» **Goal of the exercise**:
Here is the task for the records below: repeat exactly the lines from the one with "## In4PAs2Sb (Pmm2)" to the one with "## tin(100) surface", both included, and nothing else.

Stored items from a collection:
◇ ◇ ◇ ◇ ◇

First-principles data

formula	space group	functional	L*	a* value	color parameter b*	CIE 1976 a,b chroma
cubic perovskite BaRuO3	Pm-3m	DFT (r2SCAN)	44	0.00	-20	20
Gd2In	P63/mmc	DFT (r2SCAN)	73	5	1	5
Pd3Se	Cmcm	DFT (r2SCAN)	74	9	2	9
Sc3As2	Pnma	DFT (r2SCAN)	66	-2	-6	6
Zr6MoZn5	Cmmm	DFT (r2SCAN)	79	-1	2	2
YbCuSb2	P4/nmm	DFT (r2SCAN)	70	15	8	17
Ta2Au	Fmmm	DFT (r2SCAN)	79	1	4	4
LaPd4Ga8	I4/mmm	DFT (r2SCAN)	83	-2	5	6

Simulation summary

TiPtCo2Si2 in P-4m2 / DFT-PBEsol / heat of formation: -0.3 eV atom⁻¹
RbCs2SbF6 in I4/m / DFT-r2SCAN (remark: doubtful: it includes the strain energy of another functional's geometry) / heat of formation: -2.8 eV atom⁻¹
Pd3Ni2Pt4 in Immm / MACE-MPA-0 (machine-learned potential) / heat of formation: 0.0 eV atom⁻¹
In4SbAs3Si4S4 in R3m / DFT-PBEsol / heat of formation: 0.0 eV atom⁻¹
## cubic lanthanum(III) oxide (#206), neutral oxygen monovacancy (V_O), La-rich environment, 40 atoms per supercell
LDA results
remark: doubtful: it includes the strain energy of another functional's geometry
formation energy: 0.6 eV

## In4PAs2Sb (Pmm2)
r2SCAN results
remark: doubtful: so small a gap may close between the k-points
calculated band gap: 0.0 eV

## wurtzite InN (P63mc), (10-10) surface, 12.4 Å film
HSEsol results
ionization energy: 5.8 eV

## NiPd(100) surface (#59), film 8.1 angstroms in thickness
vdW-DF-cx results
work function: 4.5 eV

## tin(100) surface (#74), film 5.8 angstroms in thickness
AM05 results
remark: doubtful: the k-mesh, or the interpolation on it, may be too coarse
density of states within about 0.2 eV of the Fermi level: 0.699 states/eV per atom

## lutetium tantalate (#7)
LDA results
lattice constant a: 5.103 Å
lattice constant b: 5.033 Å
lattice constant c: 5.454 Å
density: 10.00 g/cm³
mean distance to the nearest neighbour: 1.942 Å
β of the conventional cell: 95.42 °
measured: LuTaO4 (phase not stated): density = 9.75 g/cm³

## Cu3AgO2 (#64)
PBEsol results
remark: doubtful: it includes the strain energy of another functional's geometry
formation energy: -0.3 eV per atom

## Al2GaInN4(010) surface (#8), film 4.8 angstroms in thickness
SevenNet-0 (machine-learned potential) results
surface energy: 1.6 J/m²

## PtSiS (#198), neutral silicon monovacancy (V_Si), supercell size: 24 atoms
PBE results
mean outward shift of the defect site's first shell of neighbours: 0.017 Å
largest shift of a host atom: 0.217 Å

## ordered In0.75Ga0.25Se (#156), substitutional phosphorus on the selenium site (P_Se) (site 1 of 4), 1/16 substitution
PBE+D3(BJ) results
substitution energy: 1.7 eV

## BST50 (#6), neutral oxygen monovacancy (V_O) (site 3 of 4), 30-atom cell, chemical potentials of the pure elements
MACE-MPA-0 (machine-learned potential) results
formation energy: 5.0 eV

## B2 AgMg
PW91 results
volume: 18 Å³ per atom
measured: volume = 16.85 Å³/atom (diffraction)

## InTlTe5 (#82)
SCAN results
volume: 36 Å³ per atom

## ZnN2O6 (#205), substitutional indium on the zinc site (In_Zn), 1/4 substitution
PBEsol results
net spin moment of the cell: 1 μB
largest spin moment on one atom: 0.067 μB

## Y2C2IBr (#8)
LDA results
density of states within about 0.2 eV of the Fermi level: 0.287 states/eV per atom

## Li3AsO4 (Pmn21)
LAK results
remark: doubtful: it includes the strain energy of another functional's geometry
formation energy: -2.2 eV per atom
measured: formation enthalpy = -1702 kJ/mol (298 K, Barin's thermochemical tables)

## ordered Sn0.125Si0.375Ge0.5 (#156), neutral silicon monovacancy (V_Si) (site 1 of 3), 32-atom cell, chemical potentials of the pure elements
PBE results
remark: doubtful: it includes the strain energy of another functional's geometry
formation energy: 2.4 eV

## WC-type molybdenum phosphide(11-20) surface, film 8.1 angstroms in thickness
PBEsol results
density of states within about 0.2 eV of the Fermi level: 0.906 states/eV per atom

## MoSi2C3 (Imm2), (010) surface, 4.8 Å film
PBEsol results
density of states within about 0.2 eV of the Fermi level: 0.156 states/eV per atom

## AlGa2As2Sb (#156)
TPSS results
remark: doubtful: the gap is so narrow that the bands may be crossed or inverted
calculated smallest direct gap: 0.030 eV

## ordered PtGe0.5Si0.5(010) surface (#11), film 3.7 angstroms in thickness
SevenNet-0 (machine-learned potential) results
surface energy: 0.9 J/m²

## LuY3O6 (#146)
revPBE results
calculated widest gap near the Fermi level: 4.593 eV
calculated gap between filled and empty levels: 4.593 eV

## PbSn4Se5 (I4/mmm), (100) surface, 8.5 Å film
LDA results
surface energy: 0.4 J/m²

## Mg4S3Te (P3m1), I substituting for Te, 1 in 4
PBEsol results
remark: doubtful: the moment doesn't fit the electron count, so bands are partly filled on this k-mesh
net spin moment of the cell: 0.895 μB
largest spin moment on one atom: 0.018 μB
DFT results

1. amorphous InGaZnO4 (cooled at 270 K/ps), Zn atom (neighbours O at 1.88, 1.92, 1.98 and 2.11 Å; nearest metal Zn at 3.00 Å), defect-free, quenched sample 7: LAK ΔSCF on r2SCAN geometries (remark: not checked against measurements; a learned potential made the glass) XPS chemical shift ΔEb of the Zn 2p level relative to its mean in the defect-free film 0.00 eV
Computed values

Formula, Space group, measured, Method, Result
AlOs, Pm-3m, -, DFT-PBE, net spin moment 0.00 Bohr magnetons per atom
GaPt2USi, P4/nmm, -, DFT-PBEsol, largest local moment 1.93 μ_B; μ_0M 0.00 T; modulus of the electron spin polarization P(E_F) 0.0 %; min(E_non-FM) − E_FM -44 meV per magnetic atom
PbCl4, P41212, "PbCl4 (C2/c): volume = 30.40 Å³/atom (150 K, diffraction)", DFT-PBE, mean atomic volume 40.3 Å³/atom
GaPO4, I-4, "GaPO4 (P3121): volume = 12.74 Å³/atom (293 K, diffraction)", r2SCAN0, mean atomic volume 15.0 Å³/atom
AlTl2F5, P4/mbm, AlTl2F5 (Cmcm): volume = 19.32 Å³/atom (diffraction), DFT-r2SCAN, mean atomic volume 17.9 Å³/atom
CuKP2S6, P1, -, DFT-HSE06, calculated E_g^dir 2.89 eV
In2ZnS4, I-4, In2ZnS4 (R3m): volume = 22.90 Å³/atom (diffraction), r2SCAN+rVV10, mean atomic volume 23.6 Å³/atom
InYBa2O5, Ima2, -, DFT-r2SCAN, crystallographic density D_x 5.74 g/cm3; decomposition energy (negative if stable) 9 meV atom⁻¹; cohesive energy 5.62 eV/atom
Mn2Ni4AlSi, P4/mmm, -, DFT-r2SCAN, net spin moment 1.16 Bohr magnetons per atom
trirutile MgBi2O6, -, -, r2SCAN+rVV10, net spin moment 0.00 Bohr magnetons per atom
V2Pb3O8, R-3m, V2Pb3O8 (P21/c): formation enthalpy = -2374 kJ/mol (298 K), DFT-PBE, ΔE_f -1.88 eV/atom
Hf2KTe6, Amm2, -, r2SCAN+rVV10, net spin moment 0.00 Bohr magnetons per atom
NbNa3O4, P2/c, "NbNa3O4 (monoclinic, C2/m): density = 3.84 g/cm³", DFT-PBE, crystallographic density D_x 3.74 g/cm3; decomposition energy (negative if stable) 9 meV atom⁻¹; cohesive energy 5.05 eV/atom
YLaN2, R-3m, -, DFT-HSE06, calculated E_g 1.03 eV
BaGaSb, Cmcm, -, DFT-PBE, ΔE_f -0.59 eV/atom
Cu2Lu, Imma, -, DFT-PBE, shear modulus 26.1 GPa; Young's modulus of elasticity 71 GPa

◇ ◇ ◇ ◇ ◇

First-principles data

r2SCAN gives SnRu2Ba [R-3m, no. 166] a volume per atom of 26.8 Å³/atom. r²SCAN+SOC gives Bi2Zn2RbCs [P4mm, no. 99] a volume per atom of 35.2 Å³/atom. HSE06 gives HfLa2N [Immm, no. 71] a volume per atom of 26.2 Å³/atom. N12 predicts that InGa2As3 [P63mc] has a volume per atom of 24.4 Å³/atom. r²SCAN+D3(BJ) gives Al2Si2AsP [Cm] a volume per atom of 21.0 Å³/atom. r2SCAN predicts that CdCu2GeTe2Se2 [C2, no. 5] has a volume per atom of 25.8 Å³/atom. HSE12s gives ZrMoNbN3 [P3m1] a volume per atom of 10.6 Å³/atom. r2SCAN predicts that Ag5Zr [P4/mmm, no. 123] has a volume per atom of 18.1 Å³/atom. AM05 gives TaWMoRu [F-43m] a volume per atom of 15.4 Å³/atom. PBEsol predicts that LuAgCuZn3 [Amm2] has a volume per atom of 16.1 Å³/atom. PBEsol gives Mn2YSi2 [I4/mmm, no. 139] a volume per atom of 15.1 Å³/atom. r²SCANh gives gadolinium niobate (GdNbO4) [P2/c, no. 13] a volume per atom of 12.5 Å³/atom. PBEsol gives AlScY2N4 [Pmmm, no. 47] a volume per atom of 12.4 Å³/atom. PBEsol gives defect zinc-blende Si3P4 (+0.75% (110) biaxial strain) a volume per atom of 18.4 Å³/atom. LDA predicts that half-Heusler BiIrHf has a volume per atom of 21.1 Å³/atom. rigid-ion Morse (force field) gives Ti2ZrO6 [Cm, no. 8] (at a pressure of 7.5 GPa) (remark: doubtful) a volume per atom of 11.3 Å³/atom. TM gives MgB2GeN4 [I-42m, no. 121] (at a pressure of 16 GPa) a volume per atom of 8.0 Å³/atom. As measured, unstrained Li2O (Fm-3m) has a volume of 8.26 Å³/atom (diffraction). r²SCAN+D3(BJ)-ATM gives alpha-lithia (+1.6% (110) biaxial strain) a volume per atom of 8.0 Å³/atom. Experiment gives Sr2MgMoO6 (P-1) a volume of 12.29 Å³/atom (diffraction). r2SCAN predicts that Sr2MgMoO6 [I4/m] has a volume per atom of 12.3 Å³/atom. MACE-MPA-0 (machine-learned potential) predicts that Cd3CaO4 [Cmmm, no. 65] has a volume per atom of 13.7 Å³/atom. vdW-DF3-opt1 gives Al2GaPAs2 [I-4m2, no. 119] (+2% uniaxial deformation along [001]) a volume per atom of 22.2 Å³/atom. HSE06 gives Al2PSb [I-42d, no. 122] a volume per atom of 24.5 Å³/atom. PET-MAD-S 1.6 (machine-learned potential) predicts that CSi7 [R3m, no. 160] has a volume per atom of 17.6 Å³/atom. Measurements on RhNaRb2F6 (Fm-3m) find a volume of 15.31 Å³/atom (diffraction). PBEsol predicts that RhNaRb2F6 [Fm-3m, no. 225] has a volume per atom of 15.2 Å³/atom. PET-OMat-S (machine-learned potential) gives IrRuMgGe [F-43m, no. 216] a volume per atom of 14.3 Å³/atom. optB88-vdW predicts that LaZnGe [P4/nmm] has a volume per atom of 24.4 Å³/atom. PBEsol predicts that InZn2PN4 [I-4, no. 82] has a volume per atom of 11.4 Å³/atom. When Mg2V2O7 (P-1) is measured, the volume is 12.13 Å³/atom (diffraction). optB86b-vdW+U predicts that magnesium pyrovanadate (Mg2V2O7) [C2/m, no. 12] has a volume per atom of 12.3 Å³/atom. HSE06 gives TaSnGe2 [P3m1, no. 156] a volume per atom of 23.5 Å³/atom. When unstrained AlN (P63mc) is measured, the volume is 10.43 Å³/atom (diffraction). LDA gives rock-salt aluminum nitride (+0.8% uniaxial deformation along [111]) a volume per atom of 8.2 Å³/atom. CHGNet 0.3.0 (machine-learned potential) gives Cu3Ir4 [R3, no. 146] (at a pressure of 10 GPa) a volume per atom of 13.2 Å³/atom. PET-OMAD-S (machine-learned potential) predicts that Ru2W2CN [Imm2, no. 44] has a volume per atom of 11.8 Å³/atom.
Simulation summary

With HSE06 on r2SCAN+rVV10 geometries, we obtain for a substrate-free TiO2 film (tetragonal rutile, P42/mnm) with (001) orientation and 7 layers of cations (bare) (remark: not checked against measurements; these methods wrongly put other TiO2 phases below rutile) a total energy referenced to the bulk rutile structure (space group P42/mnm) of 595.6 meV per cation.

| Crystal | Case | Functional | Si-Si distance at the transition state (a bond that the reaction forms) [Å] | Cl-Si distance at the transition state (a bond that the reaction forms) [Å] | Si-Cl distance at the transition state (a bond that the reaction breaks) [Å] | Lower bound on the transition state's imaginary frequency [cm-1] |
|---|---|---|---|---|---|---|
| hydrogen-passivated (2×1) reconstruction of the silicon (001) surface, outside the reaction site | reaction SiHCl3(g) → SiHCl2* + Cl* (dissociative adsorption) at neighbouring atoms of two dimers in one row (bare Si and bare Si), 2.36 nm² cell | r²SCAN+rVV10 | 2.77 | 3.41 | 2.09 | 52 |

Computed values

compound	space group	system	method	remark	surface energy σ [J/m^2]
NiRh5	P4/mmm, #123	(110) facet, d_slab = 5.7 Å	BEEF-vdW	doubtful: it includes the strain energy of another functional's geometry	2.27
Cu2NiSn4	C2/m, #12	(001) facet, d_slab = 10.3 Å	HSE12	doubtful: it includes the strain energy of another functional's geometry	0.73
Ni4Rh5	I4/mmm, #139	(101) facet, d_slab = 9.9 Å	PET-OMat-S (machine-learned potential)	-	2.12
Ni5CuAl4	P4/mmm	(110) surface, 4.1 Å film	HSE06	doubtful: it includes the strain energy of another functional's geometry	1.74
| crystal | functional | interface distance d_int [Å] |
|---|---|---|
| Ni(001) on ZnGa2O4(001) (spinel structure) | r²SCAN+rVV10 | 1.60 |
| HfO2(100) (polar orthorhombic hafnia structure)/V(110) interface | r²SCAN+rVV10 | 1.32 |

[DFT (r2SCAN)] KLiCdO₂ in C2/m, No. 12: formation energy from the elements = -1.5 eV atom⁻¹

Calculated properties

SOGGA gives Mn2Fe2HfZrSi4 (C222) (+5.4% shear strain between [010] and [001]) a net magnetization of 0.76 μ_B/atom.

◇ ◇ ◇ ◇ ◇

» **Result of the exercise**:
## In4PAs2Sb (Pmm2)
r2SCAN results
remark: doubtful: so small a gap may close between the k-points
calculated band gap: 0.0 eV

## wurtzite InN (P63mc), (10-10) surface, 12.4 Å film
HSEsol results
ionization energy: 5.8 eV

## NiPd(100) surface (#59), film 8.1 angstroms in thickness
vdW-DF-cx results
work function: 4.5 eV

## tin(100) surface (#74), film 5.8 angstroms in thickness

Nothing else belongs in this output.